Task to complete: Write the records out again, keeping each line exactly as it is.

Working data:
Relaxed structures: TiNbRu4IrAl3

In TiNbRu4IrAl3, every Ir atom was replaced by Ni, Rh or Pt. Each began in the structure of TiNbRu4IrAl3, and the atoms and the lattice relaxed within its symmetry.

TiNbRu4IrAl3 (Amm2), relaxed in PBEsol (VASP):
{"group": "Amm2", "cell": {"a": 3.061, "b": 4.296, "c": 21.238}, "sites": [["Al", "2a", 0, 0, 0.4018], ["Al", "2a", 0, 0, 0.8039], ["Al", "2a", 0, 0, 0.9956], ["Ir", "2b", 0.5, 0, 0.0996], ["Nb", "2a", 0, 0, 0.2063], ["Ru", "2b", 0.5, 0, 0.3016], ["Ru", "2b", 0.5, 0, 0.5007], ["Ru", "2b", 0.5, 0, 0.6976], ["Ru", "2b", 0.5, 0, 0.8999], ["Ti", "2a", 0, 0, 0.5931]]}

TiNbRu4IrAl3 (Amm2), relaxed in PBE (CP2K):
{"group": "Amm2", "cell": {"a": 3.099, "b": 4.347, "c": 21.486}, "sites": [["Al", "2a", 0, 0, 0.4019], ["Al", "2a", 0, 0, 0.804], ["Al", "2a", 0, 0, 0.9958], ["Ir", "2b", 0.5, 0, 0.0994], ["Nb", "2a", 0, 0, 0.2063], ["Ru", "2b", 0.5, 0, 0.3016], ["Ru", "2b", 0.5, 0, 0.5007], ["Ru", "2b", 0.5, 0, 0.6974], ["Ru", "2b", 0.5, 0, 0.8999], ["Ti", "2a", 0, 0, 0.593]]}

TiNbRu4NiAl3 (Amm2), relaxed in PBE (CP2K):
{"group": "Amm2", "cell": {"a": 3.122, "b": 4.29, "c": 21.207}, "sites": [["Al", "2a", 0, 0, 0.401], ["Al", "2a", 0, 0, 0.8047], ["Al", "2a", 0, 0, 0.999], ["Nb", "2a", 0, 0, 0.203], ["Ni", "2b", 0.5, 0, 0.0998], ["Ru", "2b", 0.5, 0, 0.2996], ["Ru", "2b", 0.5, 0, 0.5021], ["Ru", "2b", 0.5, 0, 0.6954], ["Ru", "2b", 0.5, 0, 0.9025], ["Ti", "2a", 0, 0, 0.5928]]}

TiNbRu4RhAl3 (Amm2), relaxed in PBE (CP2K):
{"group": "Amm2", "cell": {"a": 3.111, "b": 4.334, "c": 21.452}, "sites": [["Al", "2a", 0, 0, 0.4019], ["Al", "2a", 0, 0, 0.804], ["Al", "2a", 0, 0, 0.9961], ["Nb", "2a", 0, 0, 0.206], ["Rh", "2b", 0.5, 0, 0.0993], ["Ru", "2b", 0.5, 0, 0.3013], ["Ru", "2b", 0.5, 0, 0.5009], ["Ru", "2b", 0.5, 0, 0.6976], ["Ru", "2b", 0.5, 0, 0.9], ["Ti", "2a", 0, 0, 0.593]]}

TiNbRu4PtAl3 (Amm2), relaxed in r2SCAN (VASP):
{"group": "Amm2", "cell": {"a": 3.128, "b": 4.305, "c": 21.33}, "sites": [["Al", "2a", 0, 0, 0.4018], ["Al", "2a", 0, 0, 0.8056], ["Al", "2a", 0, 0, 0.994], ["Nb", "2a", 0, 0, 0.2079], ["Pt", "2b", 0.5, 0, 0.0984], ["Ru", "2b", 0.5, 0, 0.3013], ["Ru", "2b", 0.5, 0, 0.5012], ["Ru", "2b", 0.5, 0, 0.6966], ["Ru", "2b", 0.5, 0, 0.9006], ["Ti", "2a", 0, 0, 0.5926]]}

TiNbRu4PtAl3 (Amm2), relaxed in PBE (CP2K):
{"group": "Amm2", "cell": {"a": 3.15, "b": 4.332, "c": 21.452}, "sites": [["Al", "2a", 0, 0, 0.4018], ["Al", "2a", 0, 0, 0.805], ["Al", "2a", 0, 0, 0.9944], ["Nb", "2a", 0, 0, 0.2079], ["Pt", "2b", 0.5, 0, 0.0988], ["Ru", "2b", 0.5, 0, 0.301], ["Ru", "2b", 0.5, 0, 0.5014], ["Ru", "2b", 0.5, 0, 0.6965], ["Ru", "2b", 0.5, 0, 0.9005], ["Ti", "2a", 0, 0, 0.5928]]}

Task solution:
Relaxed structures: TiNbRu4IrAl3

In TiNbRu4IrAl3, every Ir atom was replaced by Ni, Rh or Pt. Each began in the structure of TiNbRu4IrAl3, and the atoms and the lattice relaxed within its symmetry.

TiNbRu4IrAl3 (Amm2), relaxed in PBEsol (VASP):
{"group": "Amm2", "cell": {"a": 3.061, "b": 4.296, "c": 21.238}, "sites": [["Al", "2a", 0, 0, 0.4018], ["Al", "2a", 0, 0, 0.8039], ["Al", "2a", 0, 0, 0.9956], ["Ir", "2b", 0.5, 0, 0.0996], ["Nb", "2a", 0, 0, 0.2063], ["Ru", "2b", 0.5, 0, 0.3016], ["Ru", "2b", 0.5, 0, 0.5007], ["Ru", "2b", 0.5, 0, 0.6976], ["Ru", "2b", 0.5, 0, 0.8999], ["Ti", "2a", 0, 0, 0.5931]]}

TiNbRu4IrAl3 (Amm2), relaxed in PBE (CP2K):
{"group": "Amm2", "cell": {"a": 3.099, "b": 4.347, "c": 21.486}, "sites": [["Al", "2a", 0, 0, 0.4019], ["Al", "2a", 0, 0, 0.804], ["Al", "2a", 0, 0, 0.9958], ["Ir", "2b", 0.5, 0, 0.0994], ["Nb", "2a", 0, 0, 0.2063], ["Ru", "2b", 0.5, 0, 0.3016], ["Ru", "2b", 0.5, 0, 0.5007], ["Ru", "2b", 0.5, 0, 0.6974], ["Ru", "2b", 0.5, 0, 0.8999], ["Ti", "2a", 0, 0, 0.593]]}

TiNbRu4NiAl3 (Amm2), relaxed in PBE (CP2K):
{"group": "Amm2", "cell": {"a": 3.122, "b": 4.29, "c": 21.207}, "sites": [["Al", "2a", 0, 0, 0.401], ["Al", "2a", 0, 0, 0.8047], ["Al", "2a", 0, 0, 0.999], ["Nb", "2a", 0, 0, 0.203], ["Ni", "2b", 0.5, 0, 0.0998], ["Ru", "2b", 0.5, 0, 0.2996], ["Ru", "2b", 0.5, 0, 0.5021], ["Ru", "2b", 0.5, 0, 0.6954], ["Ru", "2b", 0.5, 0, 0.9025], ["Ti", "2a", 0, 0, 0.5928]]}

TiNbRu4RhAl3 (Amm2), relaxed in PBE (CP2K):
{"group": "Amm2", "cell": {"a": 3.111, "b": 4.334, "c": 21.452}, "sites": [["Al", "2a", 0, 0, 0.4019], ["Al", "2a", 0, 0, 0.804], ["Al", "2a", 0, 0, 0.9961], ["Nb", "2a", 0, 0, 0.206], ["Rh", "2b", 0.5, 0, 0.0993], ["Ru", "2b", 0.5, 0, 0.3013], ["Ru", "2b", 0.5, 0, 0.5009], ["Ru", "2b", 0.5, 0, 0.6976], ["Ru", "2b", 0.5, 0, 0.9], ["Ti", "2a", 0, 0, 0.593]]}

TiNbRu4PtAl3 (Amm2), relaxed in r2SCAN (VASP):
{"group": "Amm2", "cell": {"a": 3.128, "b": 4.305, "c": 21.33}, "sites": [["Al", "2a", 0, 0, 0.4018], ["Al", "2a", 0, 0, 0.8056], ["Al", "2a", 0, 0, 0.994], ["Nb", "2a", 0, 0, 0.2079], ["Pt", "2b", 0.5, 0, 0.0984], ["Ru", "2b", 0.5, 0, 0.3013], ["Ru", "2b", 0.5, 0, 0.5012], ["Ru", "2b", 0.5, 0, 0.6966], ["Ru", "2b", 0.5, 0, 0.9006], ["Ti", "2a", 0, 0, 0.5926]]}

TiNbRu4PtAl3 (Amm2), relaxed in PBE (CP2K):
{"group": "Amm2", "cell": {"a": 3.15, "b": 4.332, "c": 21.452}, "sites": [["Al", "2a", 0, 0, 0.4018], ["Al", "2a", 0, 0, 0.805], ["Al", "2a", 0, 0, 0.9944], ["Nb", "2a", 0, 0, 0.2079], ["Pt", "2b", 0.5, 0, 0.0988], ["Ru", "2b", 0.5, 0, 0.301], ["Ru", "2b", 0.5, 0, 0.5014], ["Ru", "2b", 0.5, 0, 0.6965], ["Ru", "2b", 0.5, 0, 0.9005], ["Ti", "2a", 0, 0, 0.5928]]}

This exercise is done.